§ **Supplied text**
Content starts

I have been working as a DevOps intern at Bobble.ai for almost 2 months now. My first task when I joined the internship was researching about Kafka, and believe me, I had no idea about kafka. I have seen the name many times in the requirements section of many internships but never got a chance to really work on it up close.
What is Kafka?!
In very simpler terms, it lets you stream data from one end to another but it handles some other things too. There are three parts to Kafka workflow, just like any market:
- Producer
- Broker
- Consumer
In terms of data streaming, we can get a clue from the names itself. Producer and consumer are the endpoints, while broker handles recieving and then passing on of data packets to consumer.
The above picture already gives an idea about another benefit of kafka, one broker can get data from multiple producers and can give data to multiple consumers. So, maybe you want to use get logs from one server into multipe other servers.
Basically, by streaming you may think there is no data storage….. true to an extent. Kafka stores recent data only depends on how you choose it, and deletes it as it becomes outdated.
You can install Kafka here.
Python and Kafka
If you code, you may already know that python can work with almost everything. There is a python module by the name kafka, install through pip, pip install kafka-python
. This is used for creating consumer and producer scripts. You need kafka broker service to connect to also, you can start it on your local system.
Now, KafkaConsumer
is simple to work with, you just need to mention a topic and the link to the broker, other details are optional.
cons = KafkaConsumer('my-topic', bootstrap_servers="localhost:9092", api_version=(0, 10, 1), group_id = 'my-group')
In the above line, I have mentioned the topic to be my-topic
and I have mentioned link for kafka broker to be my locally hosted kafka, on default port 9092
. The other mentioned params are optional but can come into handy. There seems to be multiple kafka api available, maybe based on stable and I was encountering an error so I found a solution to select the particular api_vesrion
like this. I used multiple kafka consumers in order to keep serving it’s purpose even though any one kafka consumer encounters any error.

Content ends

§ **Problem statement**
Using the text on Kafka and Python, explain in one to three sentences why the author set "api_version=(0, 10, 1)" in the KafkaConsumer line.

§ **Source material**
Content starts

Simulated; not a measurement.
{"formula": "Ti2GaC", "space_group": "R3m", "property": "optical response and colour of a metal", "method": {"name": "r²SCAN", "program": "dft", "known_error": "In our tests on 21 metals, its reflectance near 633 nm missed the measured one by 4 percentage points in the median, but by 19 to 28 in copper, TiN and AuAl₂, and in an earlier test by 38 in VN."}, "notes": ["The spectrum is that of independent particles, without local fields or spin–orbit coupling. The free electrons' damping isn't calculated, but taken as 0.1 eV. The transitions between bands are smeared by 0.1 eV, and their lifetimes, which would smooth peaks and dips, are left out.", "A reflectance is a flat surface's at normal incidence, and the colour is that of its mirror reflection in daylight. They and ε are means over polarisations. The film is free-standing and has that mean ε, and the sunlight is AM1.5G. The sphere is far smaller than the wavelength, and a value for a range is a mean over photon energy.", "The lowest plasmon is taken as the first energy at which ε₁ rises through zero with an ε₂ under 2, or under 5 if that zero is sharp. The strongest peak of energy loss can lie far higher. Over 8 eV ε₁ often grazes zero, so the plasmon can be many eV wide, and another zero could have counted. Its energy hasn't been tested against measurement."], "caution": "The crystal's structure or ground state is in some doubt; see the notes after the results.", "values": {"unscreened_plasma_energy_of_free_electrons_eV": 3.76, "least_unscreened_plasma_energy_over_polarisations_eV": 1.44, "polarisation_of_plasmon_and_onset": "across c", "lowest_plasmon_eV": 16.24, "interband_onset_eV": null, "reflectance_percent": {"450 nm": 46, "550 nm": 46, "633 nm": 47, "650 nm": 47}, "permittivity_at_633_nm": {"ε1": 5.1, "ε2": 18}, "interband_ε2": {"0.5 eV": 51, "0.75 eV": 37, "1 eV": 26, "1.25 eV": 23, "1.5 eV": 17, "2 eV": 17, "3 eV": 15, "5 eV": 12}, "colour_CIELAB": {"L*": 74, "a*": 2, "b*": 0, "C*": 2}, "sunlight_absorbed_by_an_opaque_piece_percent": 48, "daylight_through_a_10_nm_film_percent": 27, "width_of_hyperbolic_range_eV": 0.03, "absorption_of_a_small_sphere_in_water_um2_per_um3": {"400 to 700 nm": 13, "700 to 1350 nm": 6.2}, "mean_interband_ε2_from_800_to_2500_nm": 30}, "structure": {"cell": {"a": 3.059, "c": 20.191}, "sites": [["Ti", "3a", 0, 0, 0], ["Ti", "3a", 0, 0, 0.22], ["Ga", "3a", 0, 0, 0.4434], ["C", "3a", 0, 0, 0.6112]], "relaxed_in": "r²SCAN", "starting_structure": "a calculated one from the Alexandria database"}, "ground_state": {"method": "r²SCAN", "program": "dft", "energy_above_hull_meV_per_atom": 34, "magnetic_order": "none"}, "notes_on_the_results": {"notes": ["The free electrons' plasma energy is 3.76 eV (4.5 across c and 1.4 along c). The plasmon is given for light polarised across c, where the crystal conducts best. That polarisation's ε₁ first rises through zero at 1.55 eV, but with an ε₂ of 14 that is too damped to count as a plasmon. The lowest zero that is sharp, or has little loss, is the plasmon at 16.24 eV.", "Up to 8 eV, the mean ε₂ of the transitions between bands has local peaks of 51 at 0.6 eV and 18 at 4.4 eV. For light polarised across c, the ε₂ of the transitions between bands is already over 1 at 0.3 eV, the lowest energy that is looked at, so no onset is given. A clear window, in which it stays under 1 just above the plasmon, is looked for only where the plasmon lies under 5 eV.", "At 633 nm, by axis, ε is 6.0 + 15i across c and 3.4 + 24i along c. Depending on the polarisation, it reflects 44% across c and 55% along c, a contrast of 11 points.", "Between 0.5 and 5 eV, a small sphere of it in water absorbs with its most prominent peak at 3.91 eV, where its cross-section for each volume is 27 μm² per μm³ and ε is 3.9 + 9.8i for the polarisation that absorbs most. By 5 eV that cross-section has risen further, to 47. The sphere's plasmon needs ε₁ near −3.5 and a small ε₂.", "From 0.3 eV, the lowest energy that is looked at, to 1.54 eV, ε₁ is negative for one polarisation and positive for another, and that is the widest of several such stretches. But to count as hyperbolic it has to be larger in size than ε₂ in both, and no such range is 0.05 eV wide. Within that stretch it comes nearest at 0.30 eV, where ε is −120 + 90i across c and 40 + 16i along c.", "The remaining notes are on the crystal's structure and ground state.", "The crystal lies 34 meV per atom above another structure of this formula, one from the Materials Project in space group P6_3/mmc."]}, "run_times": {"this_property": ["r²SCAN single point with independent-particle optics (4 atoms, 1,323 k-points, 28 empty bands, k·p interpolation between the k-points): 1.9 min on 4 vCPUs (AMD EPYC)."]}}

Content ends

§ **Reply to the exercise**
The author was encountering an error, and selecting a particular API version was the solution they found. The author notes that there seem to be multiple Kafka APIs available.